Using the forum post about the vi5 kernel panic, answer these questions in full sentences, marking your answers the same way.
1. Which JetPack version does the title give?
2. For how many cameras is the v4l2 command used to check the frame rate?
3. Which two devices were reconfigured with the i2c tool?

● Document extract:
++++++++++
Orin vi5_channel_stop kernel panic on jetpack5.1.1

hi, nvidia team.

I have encountered a vi5 caused system crash

My video routing is ar0231->max96705->max96712->orin 32G
The way I reproduce this problem is to use the v4l2 command to check the frame rate for all four cameras

V4l2 ctl -- set fmt video=width=1920, height=1080-- stream mmap - d/dev/video0

Then I executed the i2c tool to reconfigure the max96712 and max96705 . At this point, the four v4l2 cmd
will no longer refresh. Because I configured the camera, the video stream was interrupted.

After completing the configuration of my i2c tool, the four v4l2 cmd began to refresh the frame rate again.
In some cases, after the reconfiguration is completed, the v4l2 cmd may not continue to refresh the frame rate.
++++++++++
● Listed entries:
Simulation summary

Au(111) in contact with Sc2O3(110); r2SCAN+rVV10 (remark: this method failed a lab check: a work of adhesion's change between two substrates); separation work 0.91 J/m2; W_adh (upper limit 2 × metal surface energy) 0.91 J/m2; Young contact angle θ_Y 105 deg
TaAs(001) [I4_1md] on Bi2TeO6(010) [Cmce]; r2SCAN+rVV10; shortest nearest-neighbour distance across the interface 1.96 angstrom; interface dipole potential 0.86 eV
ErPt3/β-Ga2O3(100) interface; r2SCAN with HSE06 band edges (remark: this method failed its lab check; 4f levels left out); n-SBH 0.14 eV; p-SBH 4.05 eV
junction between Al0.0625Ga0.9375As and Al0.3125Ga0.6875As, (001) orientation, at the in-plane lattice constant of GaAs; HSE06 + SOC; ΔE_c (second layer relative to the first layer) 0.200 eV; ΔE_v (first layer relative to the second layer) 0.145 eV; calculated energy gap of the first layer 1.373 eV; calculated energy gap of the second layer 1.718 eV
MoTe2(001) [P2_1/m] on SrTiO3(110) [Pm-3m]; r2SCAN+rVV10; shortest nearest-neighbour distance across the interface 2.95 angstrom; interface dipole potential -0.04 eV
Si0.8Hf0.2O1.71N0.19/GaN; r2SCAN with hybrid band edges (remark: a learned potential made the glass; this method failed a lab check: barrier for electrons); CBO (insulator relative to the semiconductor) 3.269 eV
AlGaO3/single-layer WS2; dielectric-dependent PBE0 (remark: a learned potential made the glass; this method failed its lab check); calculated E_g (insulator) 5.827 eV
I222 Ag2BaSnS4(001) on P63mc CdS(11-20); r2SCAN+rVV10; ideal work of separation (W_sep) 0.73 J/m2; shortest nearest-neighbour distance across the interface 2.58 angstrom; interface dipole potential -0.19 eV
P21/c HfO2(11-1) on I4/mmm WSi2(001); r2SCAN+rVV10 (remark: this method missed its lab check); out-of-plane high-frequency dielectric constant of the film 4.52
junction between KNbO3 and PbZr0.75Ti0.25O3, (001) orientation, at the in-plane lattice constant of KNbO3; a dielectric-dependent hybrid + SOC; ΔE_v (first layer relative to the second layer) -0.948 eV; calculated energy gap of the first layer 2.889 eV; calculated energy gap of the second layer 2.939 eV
++++++++++
● Answer to the exercise:
1. The title gives JetPack version 5.1.1.
2. The v4l2 command is used to check the frame rate for four cameras.
3. The max96712 and the max96705 were reconfigured with the i2c tool.